**WHAT YOU WILL DO:**
Report back every line in the data that includes the string "substituting".

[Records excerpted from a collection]
Relaxed structures: LiNbO3

In LiNbO3, a fraction x of the Nb atoms was replaced by Ta. Every composition used one cell of 10 atoms with 2 of these sites, and the atoms and the lattice relaxed.

LiNbO3 (R-3), relaxed in PBE (VASP):
{"group": "R-3", "cell": {"a": 5.242, "c": 14.427}, "sites": [["Li", "6c", 0, 0, 0.357], ["Nb", "6c", 0, 0, 0.1442], ["O", "18f", 0.0148, 0.3785, 0.4226]]}
Relaxed structures: Ga2PAs

The amount of Si in Ga2PAs was varied, by putting it in place of one Ga atom (next to 1 As and 3 P) in cells of 28, 16 and 8 atoms. In each cell the atoms and the lattice relaxed.

Si substituting for Ga (next to 1 As and 3 P) in Ga2PAs (R3m), 7.14% Si, relaxed in PBEsol (VASP):
{"group": "R3", "cell": {"a": 10.395, "c": 19.198}, "sites": [["As", "3a", 0, 0, 0.2112], ["As", "9b", 0.0472, 0.8087, 0.8803], ["As", "9b", 0.1414, 0.4292, 0.2152], ["Ga", "3a", 0, 0, 0.5927], ["Ga", "9b", 0.0458, 0.8071, 0.7528], ["Ga", "9b", 0.0487, 0.8091, 0.2578], ["Ga", "9b", 0.1449, 0.4317, 0.5919], ["Ga", "9b", 0.1453, 0.428, 0.0875], ["P", "3a", 0, 0, 0.7149], ["P", "9b", 0.05, 0.8127, 0.3805], ["P", "9b", 0.1486, 0.4359, 0.7156], ["Si", "3a", 0, 0, 0.0862]]}

Si substituting for Ga (next to 1 As and 3 P) in Ga2PAs (R3m), 12.5% Si, relaxed in PBEsol (VASP):
{"group": "R3m", "cell": {"a": 7.843, "c": 19.151}, "sites": [["As", "3a", 0, 0, 0.499], ["As", "9b", 0.0009, 0.5004, 0.4997], ["Ga", "3a", 0, 0, 0.8778], ["Ga", "9b", 0.004, 0.502, 0.8773], ["Ga", "9b", 0.1681, 0.3362, 0.7058], ["P", "3a", 0, 0, 0], ["P", "9b", 0.0071, 0.5035, 0.0009], ["Si", "3a", 0, 0, 0.3718]]}

Si substituting for Ga (next to 1 As and 3 P) in Ga2PAs (R3m), 25% Si, spin-polarized, relaxed in PBEsol (VASP):
8
Lattice="2.8064 2.8064 0 -2.8064 0 2.8064 5.2708 -8.0772 8.0772" pbc="T T T"
Si 1.305 1.501 1.305
As 2.674 0.133 2.674
P -2.719 -0.087 2.894
Ga 1.273 -1.273 4.079
P 2.63 -2.63 5.436
Ga 1.174 -3.98 6.787
Ga 6.799 -3.993 6.799
As 2.592 -5.398 8.204

Relaxed structures from a DFT study of PF3 adsorbed on Al/Ir-terminated IrAl(110)

They can include metastable forms and reference structures, such as a clean host or a free molecule. Learned potentials proposed many of the starting structures, and made any amorphous part.

A slab (Al32F3Ir32P), relaxed in rev-vdW-DF2 with the first 32 atoms held:
68
Lattice="10.4141 0 0 -3.4714 9.8185 0 0 0 22.5" pbc="T T F"
Ir 0.868 1.227 6
Al 3.471 1.227 6
Ir 6.075 1.227 6
Al 8.678 1.227 6
Al 0 3.682 6
Ir 2.603 3.682 6
Al 5.207 3.682 6
Ir 7.81 3.682 6
Ir -0.868 6.136 6
Al 1.736 6.136 6
Ir 4.339 6.136 6
Al 6.943 6.136 6
Al -1.736 8.591 6
Ir 0.868 8.591 6
Al 3.471 8.591 6
Ir 6.075 8.591 6
Al 0 0 8.126
Ir 2.603 0 8.126
Al 5.207 0 8.126
Ir 7.81 0 8.126
Ir -0.868 2.455 8.126
Al 1.736 2.455 8.126
Ir 4.339 2.455 8.126
Al 6.943 2.455 8.126
Al -1.736 4.909 8.126
Ir 0.868 4.909 8.126
Al 3.471 4.909 8.126
Ir 6.075 4.909 8.126
Ir -2.603 7.364 8.126
Al 0 7.364 8.126
Ir 2.603 7.364 8.126
Al 5.207 7.364 8.126
Ir 0.871 1.225 10.193
Ir 6.077 1.228 10.198
Ir 2.602 3.68 10.198
Ir 7.808 3.684 10.193
Ir -0.868 6.134 10.198
Ir 4.29 6.171 10.233
Ir 0.918 8.556 10.233
Ir 6.076 8.593 10.198
Al 3.474 1.22 10.27
Al 8.686 1.237 10.266
Al -0.005 3.674 10.267
Al 5.206 3.688 10.271
Al 1.723 6.118 10.296
Al 6.936 6.135 10.27
Al -1.729 8.592 10.271
Al 3.485 8.61 10.292
Ir 7.841 0.04 12.277
Ir -0.865 2.457 12.28
Ir 4.34 2.451 12.276
Ir 0.841 4.869 12.283
Ir 6.07 4.915 12.269
Ir 7.809 7.362 12.275
Ir -0.859 9.814 12.269
Al 0.026 0.013 12.54
Al 5.209 0.037 12.469
Al 1.733 2.428 12.546
Al 6.948 2.482 12.54
Al 3.473 4.863 12.462
Al 8.656 4.897 12.546
Al -0.042 7.349 12.462
Ir 2.605 7.364 12.502
Al 5.243 7.376 12.469
P 2.571 7.309 14.672
F 3.111 6.037 15.438
F 1.195 7.424 15.441
F 3.358 8.396 15.496

A slab (Al32F3Ir32P), relaxed in rev-vdW-DF2 with the first 32 atoms held:
68
Lattice="10.4141 0 0 -3.4714 9.8185 0 0 0 22.5" pbc="T T F"
Ir 0.868 1.227 6
Al 3.471 1.227 6
Ir 6.075 1.227 6
Al 8.678 1.227 6
Al 0 3.682 6
Ir 2.603 3.682 6
Al 5.207 3.682 6
Ir 7.81 3.682 6
Ir -0.868 6.136 6
Al 1.736 6.136 6
Ir 4.339 6.136 6
Al 6.943 6.136 6
Al -1.736 8.591 6
Ir 0.868 8.591 6
Al 3.471 8.591 6
Ir 6.075 8.591 6
Al 0 0 8.126
Ir 2.603 0 8.126
Al 5.207 0 8.126
Ir 7.81 0 8.126
Ir -0.868 2.455 8.126
Al 1.736 2.455 8.126
Ir 4.339 2.455 8.126
Al 6.943 2.455 8.126
Al -1.736 4.909 8.126
Ir 0.868 4.909 8.126
Al 3.471 4.909 8.126
Ir 6.075 4.909 8.126
Ir -2.603 7.364 8.126
Al 0 7.364 8.126
Ir 2.603 7.364 8.126
Al 5.207 7.364 8.126
Ir 6.075 1.225 10.198
Ir 0.819 1.262 10.234
Ir 7.861 3.646 10.233
Ir 2.605 3.683 10.198
Ir -0.865 6.137 10.198
Ir 4.343 6.134 10.193
Ir 0.866 8.593 10.193
Ir 6.074 8.589 10.198
Al 3.465 1.226 10.27
Al 8.666 1.209 10.295
Al 0.014 3.7 10.293
Al 5.215 3.683 10.271
Al 1.743 6.145 10.266
Al 6.945 6.129 10.271
Al -1.736 8.597 10.27
Al 3.466 8.582 10.266
Ir 2.598 0.005 12.268
Ir 4.34 2.453 12.276
Ir 0.898 4.949 12.279
Ir 6.083 4.904 12.27
Ir -2.602 7.362 12.276
Ir 2.606 7.364 12.28
Ir 4.312 9.777 12.281
Al 6.903 2.441 12.465
Ir -0.869 2.457 12.504
Al 1.774 2.468 12.465
Al -1.736 4.948 12.467
Al 3.497 4.921 12.542
Al 5.205 7.337 12.544
Al 0.005 7.391 12.542
Al 1.713 9.806 12.544
Al 6.943 9.775 12.463
P 9.541 2.433 14.675
F 0.112 1.481 15.464
F 8.225 2.035 15.451
F -0.553 3.755 15.473

Relaxed structures: InMo

In InMo, every In atom was replaced by Fe or Sb. Each began in the structure of InMo, and the atoms and the lattice relaxed within its symmetry.

MoSb (Pm-3m), relaxed in PBE:
{"group": "Pm-3m", "cell": {"a": 3.322}, "sites": [["Mo", "1b", 0.5, 0.5, 0.5], ["Sb", "1a", 0, 0, 0]]}
Relaxed structures: Ta2CoP

In Ta2CoP, every Ta atom was replaced by Ti, Mo or Hf. Each began in the structure of Ta2CoP, and the atoms and the lattice relaxed within its symmetry.

Ta2CoP (Amm2), relaxed in vdW-DF-cx (VASP):
{"group": "Amm2", "cell": {"a": 3.489, "b": 3.427, "c": 9.442}, "sites": [["Co", "2a", 0, 0, 0.7265], ["P", "2b", 0.5, 0, 0.5858], ["Ta", "2a", 0, 0, 0.0001], ["Ta", "2b", 0.5, 0, 0.3094]]}

Ta2CoP (Amm2), relaxed in r2SCAN (our DFT code):
{"group": "Amm2", "cell": {"a": 3.465, "b": 3.474, "c": 9.429}, "sites": [["Co", "2a", 0, 0, 0.2738], ["P", "2b", 0.5, 0, 0.414], ["Ta", "2a", 0, 0, 0.9989], ["Ta", "2b", 0.5, 0, 0.6915]]}

Ti2CoP (Amm2), unstable to distortion according to a learned potential, relaxed in vdW-DF-cx (VASP):
{"group": "Amm2", "cell": {"a": 3.547, "b": 3.328, "c": 9.143}, "sites": [["Co", "2a", 0, 0, 0.7361], ["P", "2b", 0.5, 0, 0.5786], ["Ti", "2a", 0, 0, 0.007], ["Ti", "2b", 0.5, 0, 0.3001]]}

Ti2CoP (Amm2), unstable to distortion according to a learned potential, relaxed in r2SCAN (our DFT code):
{"group": "Amm2", "cell": {"a": 3.505, "b": 3.419, "c": 9.154}, "sites": [["Co", "2a", 0, 0, 0.7372], ["P", "2b", 0.5, 0, 0.5798], ["Ti", "2a", 0, 0, 0.0062], ["Ti", "2b", 0.5, 0, 0.2986]]}

Mo2CoP (Amm2), relaxed in vdW-DF-cx (VASP):
{"group": "Amm2", "cell": {"a": 3.348, "b": 3.478, "c": 9.02}, "sites": [["Co", "2a", 0, 0, 0.272], ["Mo", "2a", 0, 0, 0.9991], ["Mo", "2b", 0.5, 0, 0.6902], ["P", "2b", 0.5, 0, 0.4169]]}

Mo2CoP (Amm2), relaxed in r2SCAN (our DFT code):
{"group": "Amm2", "cell": {"a": 3.352, "b": 3.499, "c": 9.013}, "sites": [["Co", "2a", 0, 0, 0.273], ["Mo", "2a", 0, 0, 0.9988], ["Mo", "2b", 0.5, 0, 0.6902], ["P", "2b", 0.5, 0, 0.4162]]}

Hf2CoP (Amm2), unstable to distortion according to a learned potential, relaxed in vdW-DF-cx (VASP):
{"group": "Amm2", "cell": {"a": 3.673, "b": 3.534, "c": 9.672}, "sites": [["Co", "2a", 0, 0, 0.7287], ["Hf", "2a", 0, 0, 0.009], ["Hf", "2b", 0.5, 0, 0.302], ["P", "2b", 0.5, 0, 0.5821]]}

Hf2CoP (Amm2), unstable to distortion according to a learned potential, relaxed in r2SCAN (our DFT code):
{"group": "Amm2", "cell": {"a": 3.669, "b": 3.579, "c": 9.714}, "sites": [["Co", "2a", 0, 0, 0.7281], ["Hf", "2a", 0, 0, 0.0091], ["Hf", "2b", 0.5, 0, 0.3016], ["P", "2b", 0.5, 0, 0.5829]]}

Mo2CoP (Amm2), held on the lattice of Ta2CoP, relaxed in PBEsol (our DFT code):
{"group": "Amm2", "cell": {"a": 3.471, "b": 3.438, "c": 9.394}, "sites": [["Co", "2a", 0, 0, 0.7257], ["Mo", "2a", 0, 0, 0.996], ["Mo", "2b", 0.5, 0, 0.3135], ["P", "2b", 0.5, 0, 0.5866]]}

Mo2CoP (Amm2), held on the lattice of Ta2CoP, relaxed in vdW-DF-cx (VASP):
{"group": "Amm2", "cell": {"a": 3.49, "b": 3.427, "c": 9.442}, "sites": [["Co", "2a", 0, 0, 0.7261], ["Mo", "2a", 0, 0, 0.9949], ["Mo", "2b", 0.5, 0, 0.3141], ["P", "2b", 0.5, 0, 0.5867]]}

Mo2CoP (Amm2), held on the lattice of Ta2CoP, relaxed in r2SCAN (our DFT code):
{"group": "Amm2", "cell": {"a": 3.465, "b": 3.474, "c": 9.429}, "sites": [["Co", "2a", 0, 0, 0.2748], ["Mo", "2a", 0, 0, 0.0047], ["Mo", "2b", 0.5, 0, 0.6858], ["P", "2b", 0.5, 0, 0.4129]]}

**SOLUTION:**
Si substituting for Ga (next to 1 As and 3 P) in Ga2PAs (R3m), 7.14% Si, relaxed in PBEsol (VASP):
Si substituting for Ga (next to 1 As and 3 P) in Ga2PAs (R3m), 12.5% Si, relaxed in PBEsol (VASP):
Si substituting for Ga (next to 1 As and 3 P) in Ga2PAs (R3m), 25% Si, spin-polarized, relaxed in PBEsol (VASP):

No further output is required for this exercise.